Quick Guide for Rum Fruit Cake

by | May 24, 2018 | Fruitcake

Fruitcakes, whether homemade or purchased, vary in their recipes as much as any dessert dish which exists. Whether the no-bake Icebox Fruit Cake, which contains no flour, only finely ground nuts and a variety of preserved fruits, or something more elaborate which is usually baked in a Bundt or ring type cake pan to allow thorough and even cooking throughout, there is a rum fruit cake to fit almost anyone’s taste buds.

Traditional Rum Fruit Cake

The fruits and nuts used in the fruitcakes are a matter of taste, tradition, and availability, and usually, result in only a minor change in flavor since the same methods of preserving and candying fruits are used almost everywhere now.

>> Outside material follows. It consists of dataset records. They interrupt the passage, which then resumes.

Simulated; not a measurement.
{"formula": "Rb2MoBrCl6", "space_group": "P1", "property": "relaxed structure and formation energy", "method": {"name": "r²SCAN+U+rVV10 (U = 2.7 eV on Mo)", "program": "dft", "known_error": "On oxides and halides with a U in our tests, it missed measured formation enthalpies by 0.03 eV per atom and volumes by 2% on average. Its competing phases and elements may have used any of our builds. Put on one zero, their energies agreed within 0.13 meV per atom in nine of ten, but about one magnetic run in fifty ended in another state."}, "notes": ["A learned potential took the relaxation's first steps, and DFT finished it. No distortion of lower symmetry was looked for, except any that an order of spins or orbitals brings, so the crystal may be unstable against one.", "The hull is built from a list of measured and predicted phases of these elements, in the same method. Most of those were relaxed by a learned potential and then loosely by DFT, which in a few left the potential's cell as it was.", "The energies of the metals with a U, and of O₂, F₂ and Cl₂, each have a shift that is fitted to measured formation enthalpies.", "A label such as Rb1 counts that element's sites, in the structure's order.", "The formation energy is relative to bcc Rb, Mo's fitted energy, solid Br₂ and Cl₂'s fitted energy.", "Our list of phases has no other structure of this formula, so none was compared.", "r²SCAN+U+rVV10 can choose the wrong magnetic order, or give one to a crystal that really has none."], "caution": "Some of these results are doubtful; see the notes after them.", "structure": {"cell": {"a": 6.136, "b": 6.641, "c": 8.073, "alpha": 90.15, "beta": 71.46, "gamma": 89.67}, "sites": [["Rb", "1a", 0, 0, 0], ["Rb", "1a", 0.315, 0.452, 0.2884], ["Mo", "1a", 0.5346, 0.9154, 0.5465], ["Br", "1a", 0.9003, 0.5076, 0.0869], ["Cl", "1a", 0.1879, 0.7315, 0.6423], ["Cl", "1a", 0.333, 0.2191, 0.6469], ["Cl", "1a", 0.5731, 0.8829, 0.833], ["Cl", "1a", 0.4731, 0.9542, 0.2661], ["Cl", "1a", 0.7361, 0.6099, 0.4606], ["Cl", "1a", 0.8841, 0.0914, 0.4402]], "relaxed_in": "r²SCAN+U+rVV10 (U = 2.7 eV on Mo)", "before_relaxation": {"source": "a calculated one from the Alexandria database", "space_group": "P1", "cell": {"a": 6.637, "b": 6.713, "c": 8.159, "alpha": 84.45, "beta": 78.2, "gamma": 88.9}, "sites": [["Rb", "1a", 0, 0, 0], ["Rb", "1a", 0.4511, 0.4959, 0.27], ["Mo", "1a", 0.5521, 0.9271, 0.6182], ["Br", "1a", 0.9892, 0.4844, 0.1329], ["Cl", "1a", 0.2442, 0.7481, 0.6485], ["Cl", "1a", 0.3552, 0.2224, 0.6643], ["Cl", "1a", 0.5298, 0.8718, 0.9155], ["Cl", "1a", 0.5585, 0.9922, 0.3221], ["Cl", "1a", 0.739, 0.6374, 0.5738], ["Cl", "1a", 0.8512, 0.1126, 0.5866]]}}, "values": {"formation_energy_eV_per_atom": -1.396, "energy_above_hull_meV_per_atom": 141, "band_gap_eV": 0.55, "gap_is_direct": false, "least_direct_gap_eV": 0.59, "density_g_per_cm3": 2.98, "volume_Å3_per_atom": 31.19, "magnetic_order": "ferromagnetic", "kind_of_order_is_decided_in_this_method": false, "net_moment_μB_per_formula_unit": 1.0, "dimensions_of_bonding": 3, "is_polar": true, "nearest_neighbours_Å": {"Mo–Cl": 2.35, "Br–Cl": 2.94, "Rb–Cl": 3.27}, "neighbours": {"Rb1": "6 Cl at 3.27 to 3.45 Å and 2 Br at 3.36 and 3.45 Å [1 more Cl at 4.13 Å]", "Rb2": "7 Cl at 3.28 to 3.53 Å and 2 Br at 3.45 and 3.46 Å", "Mo": "6 Cl at 2.35 to 2.42 Å [MoCl₆ octahedron]", "Br": "1 Cl at 2.94 Å and 4 Rb (1 at 3.36, 2 at 3.45 and 1 at 3.46 Å)", "Cl1, Cl2, Cl3 and Cl6": "1 Mo at 2.36 to 2.41 Å and 2 Rb at 3.27 to 3.50 Å", "Cl4": "1 Mo at 2.42 Å and 3 Rb (1 at 3.28, 1 at 3.43 and 1 at 3.47 Å)", "Cl5": "1 Mo at 2.35 Å, 1 Br at 2.94 Å (Mo–Cl–Br 118°) and 2 Rb at 3.47 and 3.53 Å"}, "lowest_mixture_of_other_formulas": [{"formula": "Rb2MoCl6", "space_group": "Fm-3m", "share_of_atoms": 0.9, "formation_energy_eV_per_atom": -1.708, "structure_is_by_analogy": true}, {"formula": "Br2", "share_of_atoms": 0.1}], "energy_above_that_mixture_meV_per_atom": 141}, "notes_on_the_results": {"notes": ["The crystal's relaxation moved far from the starting structure.", "The magnetic order is undecided, since the lowest states are too close to rank with confidence.", "Occupations of the d shells' natural orbitals, out of 1 for each spin, with U = 2.7 eV on Mo: Mo, majority 0.98, 0.85, 0.46, 0.43, 0.34 and minority 0.40, 0.39, 0.22, 0.17 × 2.", "The electrons with a U may settle in several states, and this is the lowest that a search found in this cell.", "The band gap is indirect, from the zone-boundary point k = (0, 0.5, 0) to the zone-boundary point k = (0, 0.5, −0.5). Both edges of the gap belong to the majority spin. The least direct gap within one spin lies at a point near k = (0.04, −0.39, 0.34). Here k is in the reciprocal axes of the conventional cell.", "The gap in r²SCAN+U+rVV10 may be too narrow, but a U on Mo or W can also open a gap in a crystal that is really a metal."]}, "run_times": {"relaxation_and_ground_state": ["The learned potential PET-MAD, first guess at the structure, which DFT may not use (10 atoms): 11 s on 4 vCPUs (Intel Xeon).", "r²SCAN+U+rVV10 single point, 29 runs (spin-polarised): from 9 s (10 atoms, 36 k-points) to 3.0 min (40 atoms, 36 k-points) on 16 vCPUs (Intel Xeon), summing to 15 min.", "r²SCAN+U+rVV10 single point, 3 runs (10 atoms, light settings): from 20 s (18 k-points, spin-polarised) to 27 s (48 k-points) on 4 vCPUs (Intel Xeon), summing to 71 s.", "r²SCAN+U+rVV10 search for the lowest filling of the orbitals, 2 runs (10 atoms, 12 k-points, spin-polarised, light settings): 49 s to 3.1 min each on 4 vCPUs (Intel Xeon).", "r²SCAN+U+rVV10 relaxation, 2 runs (10 atoms, spin-polarised): 35 s (72 k-points, 2 steps) and 1.8 min (60 k-points, 13 steps) on 16 vCPUs (Intel Xeon).", "r²SCAN+U+rVV10 single point with band energies, 2 runs (10 atoms, 144 k-points, spin-polarised): 46 s (bands at 198 k-points) and 73 s (bands at 53 k-points) on 16 vCPUs (Intel Xeon).", "Together these used 5.5 vCPU-hours."]}}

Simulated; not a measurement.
{"formula": "Hf2ZrC2", "space_group": "R-3m", "property": "shifts of the vibrations at Γ with pressure", "method": {"name": "harmonic modes at Γ, from force constants by perturbation theory in r²SCAN, in cells with 2% less and more volume, with the shape and atoms relaxed", "program": "The DFT code, with our own scripts for the modes and their slopes", "known_error": "In our only test on a metal, Sb, the slope was nearly twice the measured one, while in 14 insulators without moments, half of 62 measured slopes, all under 10 cm⁻¹ per GPa, were met within 0.4."}, "notes": ["A Grüneisen parameter is −d ln ν/d ln V, and a slope is that times the frequency over the bulk modulus, both at zero pressure and 0 K.", "In our tests, two codes' Grüneisen parameters differed by up to 0.15 for lines above 170 cm⁻¹, and mostly by up to 0.4 for those from 90 to 150, and none under 90 was compared. For a line near 90 cm⁻¹ that pressure softens fast, they were −5.9 and −4.4.", "In our tests on 20 non-magnetic metals in r²SCAN, 1.5 times the k-points along each axis changed the highest line's Grüneisen parameter by 3% or less in 18, and by 10 and 14% in the other two.", "The k-points can move a metal's low modes far: in our tests a denser mesh raised one by half in one metal, and made a large imaginary one real in another.", "The values leave out spin–orbit coupling."], "caution": "Some of these results are doubtful; see the notes after them.", "values": {"highest_mode_slope_cm-1_per_GPa": 3.8, "highest_mode_gruneisen_parameter": 1.04, "least_gruneisen_parameter_of_modes_from_50_cm-1": 0.87, "modes": [{"frequency_cm-1": 85, "symmetry": "Eg", "allowed_in": "Raman", "gruneisen_parameter": 2.6, "slope_cm-1_per_GPa": 1.4, "kinetic_energy_and_motion": "Hf 98%"}, {"frequency_cm-1": 143, "symmetry": "A1g", "allowed_in": "Raman", "gruneisen_parameter": 1.6, "slope_cm-1_per_GPa": 1.4, "kinetic_energy_and_motion": "Hf 99%"}, {"frequency_cm-1": 176, "symmetry": "Eu", "allowed_in": "infrared", "gruneisen_parameter": 1.02, "slope_cm-1_per_GPa": 1.1, "kinetic_energy_and_motion": "Zr 77%, Hf 22%"}, {"frequency_cm-1": 251, "symmetry": "A2u", "allowed_in": "infrared", "gruneisen_parameter": 1.27, "slope_cm-1_per_GPa": 2.0, "kinetic_energy_and_motion": "Zr 80%, Hf 20%"}, {"frequency_cm-1": 465, "symmetry": "A2u", "allowed_in": "infrared", "gruneisen_parameter": 0.97, "slope_cm-1_per_GPa": 2.8, "kinetic_energy_and_motion": "C 95%; stretches Zr–C and Hf–C"}, {"frequency_cm-1": 547, "symmetry": "Eu", "allowed_in": "infrared", "gruneisen_parameter": 0.87, "slope_cm-1_per_GPa": 3.0, "kinetic_energy_and_motion": "C 94%; stretches Hf–C and Zr–C"}, {"frequency_cm-1": 553, "symmetry": "Eg", "allowed_in": "Raman", "gruneisen_parameter": 0.95, "slope_cm-1_per_GPa": 3.3, "kinetic_energy_and_motion": "C 98%; stretches Hf–C and Zr–C"}, {"frequency_cm-1": 575, "symmetry": "A1g", "allowed_in": "Raman", "gruneisen_parameter": 1.04, "slope_cm-1_per_GPa": 3.8, "kinetic_energy_and_motion": "C 99%; stretches Zr–C and Hf–C"}], "bulk_modulus_GPa": 159, "percent_change_of_axes_for_1_percent_of_volume": {"a": 0.3, "c": 0.4}}, "structure": {"cell": {"a": 3.309, "c": 24.063}, "sites": [["Hf", "6c", 0, 0, 0.2257], ["Zr", "3a", 0, 0, 0], ["C", "6c", 0, 0, 0.3926]], "relaxed_in": "r²SCAN", "starting_structure": "a calculated one from the Alexandria database"}, "ground_state": {"method": "r²SCAN", "program": "dft", "energy_above_hull_meV_per_atom": 42, "magnetic_order": "none"}, "notes_on_the_results": {"notes": ["If it's really a metal, free electrons largely hide the infrared lines.", "A separate calculation of its harmonic spectrum, by frozen waves, found no imaginary mode at its own wavevectors."]}, "run_times": {"this_property": ["r²SCAN relaxation in a fixed cell, 5 runs (5 atoms, 1,250 k-points): from 7 s (1 step) to 23 s (4 steps) on 16 vCPUs (Intel Xeon), summing to 60 s.", "r²SCAN DFPT Γ-point phonons with their ground state, 3 runs (5 atoms, 1,250 k-points): 10 to 14 min each on 16 vCPUs (Intel Xeon), summing to 37 min.", "Together these used 10 vCPU-hours."]}}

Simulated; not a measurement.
{"formula": "NaLuS2", "space_group": "R-3m", "property": "point defect", "of": {"defect": "Mg on Na's site"}, "method": {"name": "r²SCAN supercell at one k-point, searched from several starting structures in PBEsol, corrected for its size, and set against HSE06's band edges", "program": "VASP 6.6.1, with our DFT code for the band edges and the permittivity, and pydefect 0.10.1 for the correction"}, "notes": ["Charges from +1 to −1 were calculated, in a supercell of 48 atoms whose images lie 10.4 Å apart. There, at one mean-value k-point, away from Γ, VASP relaxed ten defect structures with PBEsol, and then, with r²SCAN, the best at each charge that the defect held. A relaxation stops, often at its first step in the second functional, once it is predicted to gain under 4 meV more in the first or 8 meV in the second, and that gain is counted. One that runs out of steps may have up to 50 meV left. The size correction (after Kumagai and Oba) uses a static permittivity of 8.2 to 14.1 by axis.", "The remaining notes are on the crystal's structure and ground state.", "The gap in r²SCAN is typically 20 to 30% too narrow, by our tests."], "caution": "Some of these results are doubtful; see the notes after them.", "values": {"host_band_gap_eV": 3.28, "stable_charges": [1, 0], "further_charges_may_be_stable": true, "transition_levels": [{"charges": "+1/0", "above_valence_band_eV": 3.23, "below_conduction_band_eV": 0.05, "kind": "shallow donor"}], "formation_energy_with_fermi_level_at_valence_band_top_eV": {"+1": -2.39, "0": 0.84}, "formation_energy_with_fermi_level_in_mid_gap_eV": -0.75, "growth_for_these_energies": {"favours_the_defect": "most", "chemical_potentials_from_elements_at_0_K_eV": {"Mg": 0.0, "Na": -0.81}, "in_equilibrium_with": ["elemental Mg", "solid Lu₅S₆ (structure by analogy)", "solid MgS from the Materials Project"]}}, "structure": {"cell": {"a": 3.886, "c": 19.825}, "sites": [["Na", "3a", 0, 0, 0], ["Lu", "3b", 0, 0, 0.5], ["S", "6c", 0, 0, 0.2414]], "relaxed_in": "r²SCAN", "starting_structure": "a measured one from the Crystallography Open Database"}, "ground_state": {"method": "r²SCAN", "program": "our DFT code", "energy_above_hull_meV_per_atom": 0, "magnetic_order": "none"}, "notes_on_the_results": {"notes": ["Aligned by the mean electrostatic potential, HSE06's valence-band top lies 0.40 eV below r²SCAN's, and its conduction-band bottom 0.20 eV above r²SCAN's, whose gap is 2.68 eV with the supercell's settings. Unless it is said below, a deep level stays put while those edges move, so its depth changes by that edge's shift.", "The level (+1/0) is shallow: no deeper state of its electron was found by a search that began in PBEsol, and a hydrogen-like model with a calculated band mass of 0.52 free-electron masses binds it by roughly 0.05 eV.", "At a charge of +1, it has 6 S at 2.74 Å, where Na had 6 S at 2.89 Å.", "At a charge of −1 the extra electrons spread widely from each of the search's usual starting structures that settled in PBEsol, whose conduction band lies too low. So four distorted starting structures were relaxed again at a k-point where that band lies 0.33 eV higher. None gave a settled structure with those electrons localised in the gap. A DX centre isn't ruled out.", "With the Fermi level less than 2.39 eV above the valence-band top its energy is below zero, so it would form until it had pushed the Fermi level back.", "Only the nearest neighbours are listed, so longer bonds may be left out. HSE06 often makes so wide a gap too narrow, by a few tenths of an eV or, in the widest, by over 2 eV, so levels may lie further from one edge or both than is given, and one just inside the true gap may be missed. The edges' error also passes into the formation energies of charged states, and of those with a shallow or localised carrier."], "on_the_method": {"known_error": "Twenty donors' levels were 0.15 eV from measured ones on average, but the seven deeper than 0.1 eV were 0.4 off and the worst 1.4; formation energies were 0.5 eV off for Schottky and Frenkel pairs, nearly all in halides, and a like calculation of neutral oxygen vacancies was 0.8 eV off."}}, "run_times": {"this_property": ["Our DFT code, r²SCAN single point (4 atoms, 108 k-points): 4 s on 4 vCPUs (Intel Xeon).", "Our DFT code, HSE06 single point (4 atoms, 108 k-points): 8 s on 16 vCPUs (AMD EPYC).", "Our DFT code, r²SCAN single point with band energies (4 atoms, 256 k-points, bands at 4 k-points): 8 s on 4 vCPUs (Intel Xeon).", "Our DFT code, r²SCAN DFPT Γ-point phonons, permittivity and Born charges with their ground state (4 atoms, 108 k-points, further k-points of its own for the field's response): 42 s on 4 vCPUs (Intel Xeon).", "pydefect, finite-size charge corrections, 9 runs: 2 to 3 s each on 4 vCPUs, summing to 19 s.", "Its runs, timed or not, include those on the perfect crystal, and any on an element, but not those behind its hull of competing phases."]}}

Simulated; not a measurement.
{"formula": "Ag2In2Te3S", "space_group": "C2", "property": "point defect", "of": {"defect": "Mn on In's site"}, "method": {"name": "HSE06 supercell at one k-point, with the atoms held where r²SCAN+rVV10 left them after a search in PBEsol, and corrected for its size", "program": "VASP 6.6.1, with our DFT code for the band gap and the permittivities, and pydefect 0.10.1 for the correction", "known_error": "Twelve levels of V to Ni in five semiconductors, none an oxide or halide, lay 0.2 eV too near the valence band on average and up to 0.75."}, "notes": ["Charges from +4 to −4 were calculated, in a supercell of 48 atoms whose images lie 11.8 Å apart. There, at one mean-value k-point, away from Γ, VASP relaxed 52 defect structures with PBEsol, and then, with r²SCAN+rVV10, the best at each charge that the defect held. A relaxation stops, often at its first step in the second functional, once it is predicted to gain under 4 meV more in the first or 8 meV in the second, and that gain is counted. One that runs out of steps may have up to 50 meV left. The size correction (after Kumagai and Oba) uses a static permittivity of 11.6 to 12.4 by axis.", "Where Mn has a partly filled d or f shell, its levels are less sure, since its structures and spins come from semilocal functionals, and a hybrid too can misplace such a shell.", "Only the nearest neighbours are listed, so longer bonds may be left out.", "The remaining notes are on the crystal's structure and ground state.", "r²SCAN+rVV10 puts Cu's and Ag's filled d levels too high, so such a compound's gap is typically 0.6 to 1.1 eV too narrow, and can close.", "With spin–orbit coupling a gap in r²SCAN+rVV10 is usually too narrow, so it needn't be nearer the real one than the gap without."], "caution": "Some of these results are doubtful; see the notes after them.", "values": {"host_band_gap_eV": 1.06, "stable_charges": [0, -1], "transition_levels": [{"charges": "0/-1", "above_valence_band_eV": null, "below_conduction_band_eV": null}]}, "structure": {"cell": {"a": 13.753, "b": 6.366, "c": 6.272, "beta": 116.12}, "sites": [["Ag", "4c", 0.1113, 0, 0.8247], ["In", "4c", 0.1216, 0.4691, 0.3816], ["Te", "2a", 0, 0.735, 0], ["Te", "4c", 0.248, 0.2225, 0.2353], ["S", "2b", 0, 0.2532, 0.5]], "relaxed_in": "r²SCAN+rVV10", "starting_structure": "a calculated one, made by putting other elements into a structure from the Materials Project or the Crystallography Open Database and relaxing it with the learned potential PET-OMat"}, "ground_state": {"method": "r²SCAN+rVV10", "program": "our DFT code", "energy_above_hull_meV_per_atom": 22, "magnetic_order": "none"}, "notes_on_the_results": {"notes": ["VASP then ran HSE06 on five of the defect's structures and on the perfect cell, with the atoms held. Those are the states that were stable in r²SCAN or might become so, with any other spin that lay lowest in PBEsol but that neither of the two could hold, and the hybrid hasn't tested any other charge. The valence-band top is the perfect cell's highest level, moved by r²SCAN's step from its k-point to the true top, and the gap of 1.1 eV is HSE06's by our DFT code. These values leave out spin–orbit coupling, which narrows the ground state's gap by 0.11 eV.", "A carrier is widely spread in the hybrid. In so small a cell its exchange with itself and the size correction then make its level too deep, so that isn't settled. In our tests such acceptors came out 0.15 to 0.35 eV deeper than measured.", "As the Fermi level rises through the gap, the defect's charge goes from 0 to −1. (0/−1) isn't settled, and came out 0.21 eV above the valence-band top and 0.86 eV below the conduction-band bottom. No positive state was found to be stable in the gap (though the crossing (+1/0) lies only 0.16 eV inside the valence band).", "Counting from the valence-band top, the study from r²SCAN+rVV10's energies, in the same gap, has (0/−1) at 0.18 eV.", "At a charge of 0, with four unpaired electrons and 87% of the atoms' spin on one Mn, it has 1 S at 2.34 Å and 3 Te at 2.71 Å, where In had 1 S at 2.52 Å and 3 Te at 2.79 Å. At a charge of −1, with five unpaired electrons and 97% of the atoms' spin on one Mn, it has 1 S at 2.35 Å and 3 Te at 2.73 Å, where In had 1 S at 2.52 Å and 3 Te at 2.79 Å.", "In HSE06 some of the charge is in a band at a charge of +2 and −4, so those are left out.", "At a charge of +1, HSE06 leaves a force of 0.7 eV/Å, net of any in the perfect cell, on an atom of a localised state that misses being stable by 0.16 eV, so that state might gain up to some tenths of an eV by relaxing. At a charge of 0 a carrier has a wide orbital, which in so small a cell gains up to 0.09 eV too much by exchange with itself, so it may be bound that much less."]}, "run_times": {"this_property": ["Our DFT code, r²SCAN single point, 2 runs (8 atoms): 9 s (36 k-points) and 50 s (147 k-points) on 4 vCPUs.", "Our DFT code, r²SCAN single point with band energies, 3 runs (8 atoms): from 18 s (96 k-points, bands at 5 k-points) to 88 s (96 k-points, bands at 141 k-points) on 4 vCPUs, summing to 2.1 min.", "Our DFT code, HSE06 single point with band energies (8 atoms, 60 k-points, bands at 1 k-point): 2.1 min on 16 vCPUs (AMD EPYC).", "Our DFT code, HSE06 single point (8 atoms, 60 k-points): 2.0 min on 16 vCPUs (AMD EPYC).", "Our DFT code, r²SCAN DFPT Γ-point phonons, permittivity and Born charges with their ground state (8 atoms, 147 k-points, further k-points of its own for the field's response): 9.1 min on 4 vCPUs (Intel Xeon 6975P-C).", "pydefect, finite-size charge corrections, 62 runs: 2 to 3 s each on 4 vCPUs, summing to 2.3 min.", "Its runs, timed or not, include those on the perfect crystal, and the semilocal search for the defect's structures."]}}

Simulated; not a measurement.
{"formula": "Cs3GaGe2O7", "space_group": "C2/c", "property": "relaxed structure and formation energy", "method": {"name": "r²SCAN", "program": "dft", "known_error": "On oxides and halides in our tests, it missed measured formation enthalpies by 0.07 eV per atom and volumes by 1% on average. Its competing phases and elements may have used any of our builds. Put on one zero, their energies agreed within 0.13 meV per atom in nine of ten, but about one magnetic run in fifty ended in another state."}, "notes": ["A learned potential took the relaxation's first steps, and DFT finished it. No distortion of lower symmetry was looked for, except any that an order of spins or orbitals brings, so the crystal may be unstable against one.", "The hull is built from a list of measured and predicted phases of these elements, in the same method. Most of those were relaxed by a learned potential and then loosely by DFT, which in a few left the potential's cell as it was.", "A label such as Cs1 counts that element's sites, in the structure's order.", "The formation energy is relative to bcc Cs, α-Ga, diamond Ge and O₂ molecules.", "Our list of phases has no other structure of this formula, so none was compared.", "The gap in r²SCAN is typically 20 to 30% too narrow, by our tests."], "values": {"formation_energy_eV_per_atom": -1.996, "energy_above_hull_meV_per_atom": 0, "cohesive_energy_eV_per_atom": 4.5, "band_gap_eV": 3.95, "gap_is_direct": true, "least_direct_gap_eV": 3.95, "density_g_per_cm3": 4.65, "volume_Å3_per_atom": 19.94, "magnetic_order": "none", "dimensions_of_bonding": 3, "is_polar": false, "nearest_neighbours_Å": {"Ge–O": 1.71, "Ga–O": 1.84, "Cs–O": 2.93}, "neighbours": {"Cs1": "10 O at 3.18 to 3.64 Å and 2 Ge at 3.56 Å", "Cs2": "9 O at 2.93 to 3.54 Å", "Ga": "4 O at 1.84 Å [GaO₄ tetrahedron, angles 103 to 116°]", "Ge": "4 O (1 at 1.71, 2 at 1.77 and 1 at 1.80 Å) [GeO₄ tetrahedron, angles 105 to 111°]", "O1": "2 Ge at 1.80 Å (132° apart) and 4 Cs (2 at 3.36 and 2 at 3.54 Å)", "O2": "1 Ge at 1.77 Å, 1 Ga at 1.84 Å (Ge–O–Ga 123°) and 4 Cs at 3.26 to 3.64 Å", "O3": "1 Ge at 1.71 Å and 5 Cs at 2.93 to 3.34 Å", "O4": "1 Ge at 1.77 Å, 1 Ga at 1.84 Å (Ge–O–Ga 125°) and 3 Cs (1 at 3.20, 1 at 3.31 and 1 at 3.53 Å)"}, "shortest_distances_of_other_pairs_Å": {"Ga–Ge": 3.18, "Ge–Ge": 3.28, "Cs–Ga": 3.6, "Cs–Cs": 3.87}, "lowest_mixture_of_other_formulas": [{"formula": "Cs4Ge3O8", "space_group": "P-1", "share_of_atoms": 0.577, "formation_energy_eV_per_atom": -1.919, "structure_is_by_analogy": true}, {"formula": "Cs2Ga2Ge3O10", "space_group": "C2", "share_of_atoms": 0.218, "formation_energy_eV_per_atom": -2.008, "structure_is_by_analogy": true}, {"formula": "CsGaO2", "space_group": "Cmce", "share_of_atoms": 0.205, "formation_energy_eV_per_atom": -1.995, "structure_is_by_analogy": true}], "energy_above_that_mixture_meV_per_atom": -42}, "structure": {"cell": {"a": 9.712, "b": 17.292, "c": 7.687, "beta": 126.59}, "sites": [["Cs", "4e", 0, 0.0119, 0.25], ["Cs", "8f", 0.212, 0.1954, 0.7309], ["Ga", "4e", 0, 0.4411, 0.25], ["Ge", "8f", 0.1646, 0.4005, 0.7409], ["O", "4e", 0, 0.6416, 0.25], ["O", "8f", 0.1086, 0.3745, 0.4833], ["O", "8f", 0.1402, 0.1364, 0.0553], ["O", "8f", 0.1646, 0.4974, 0.2596]], "relaxed_in": "r²SCAN", "before_relaxation": {"source": "a guess, made by putting other elements into another crystal's structure, and relaxing or resizing it with learned potentials", "space_group": "C2/c", "cell": {"a": 9.699, "b": 17.399, "c": 7.696, "beta": 126.75}, "sites": [["Cs", "4e", 0, 0.0132, 0.25], ["Cs", "8f", 0.2148, 0.1953, 0.7331], ["Ga", "4e", 0, 0.4425, 0.25], ["Ge", "8f", 0.165, 0.3997, 0.7414], ["O", "4e", 0, 0.6425, 0.25], ["O", "8f", 0.1075, 0.3755, 0.4821], ["O", "8f", 0.1393, 0.1375, 0.0553], ["O", "8f", 0.1657, 0.4989, 0.2627]]}}, "notes_on_the_results": {"notes": ["Through its 4 O, Ga shares corners with 4 Ge. Through its 4 O, Ge shares corners with 2 Ga and 1 Ge (Ge–O–Ge 132°). That count leaves out Cs.", "The relaxed crystal is itself among the listed phases, one built by analogy with a form of Cs₃AlGe₂O₇.", "No moments survive from a start with parallel spins.", "The band gap is direct, at Γ."]}, "run_times": {"relaxation_and_ground_state": ["The learned potential PET-MAD, first guess at the structure, which DFT may not use (26 atoms): 11 s on 4 vCPUs (Intel Xeon).", "r²SCAN single point, 2 runs (26 atoms): 11 s (3×3×3 k-mesh, spin-polarised) and 18 s (72 k-points) on 16 vCPUs (Intel Xeon).", "r²SCAN relaxation (26 atoms, 3×3×3 k-mesh, 5 steps): 15 s on 16 vCPUs (Intel Xeon).", "r²SCAN single point with band energies, 2 runs (26 atoms, 3×3×3 k-mesh): 9 s (bands at 6 k-points) and 35 s (bands at 66 k-points) on 16 vCPUs (Intel Xeon).", "Together these used 24 vCPU-minutes."]}}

However, a big change can be obtained by swapping one of the ingredients for another one, alcohol.

Alcohol: The Special Ingredient

Likely the favorite alcohol used in fruit cakes, and one that pairs well with the candied Caribbean fruits, is the spirit which made the Caribbean famous, rum.

Rum fruit cake can be made with either light, golden, or dark rum with the darker type usually carrying more hints of the molasses from which it is made. Often, the rum fruit cake itself may have molasses used as a sweetener which is then accentuated whether the rum is added during the mixing and cooking process, by covering the cooked cake with a cloth soaked in rum, or by pouring a slight amount of rum around the top of the cake itself. Some manufacturers and recipes soak the cooked cakes directly in the rum, but the best flavors come from those which use a combination of alcohols baked right in the cake.

When making a rum fruit cake, it is typical to use all of the methods above, with the candied fruits being soaked in rum between two weeks and three months before the cake is cooked.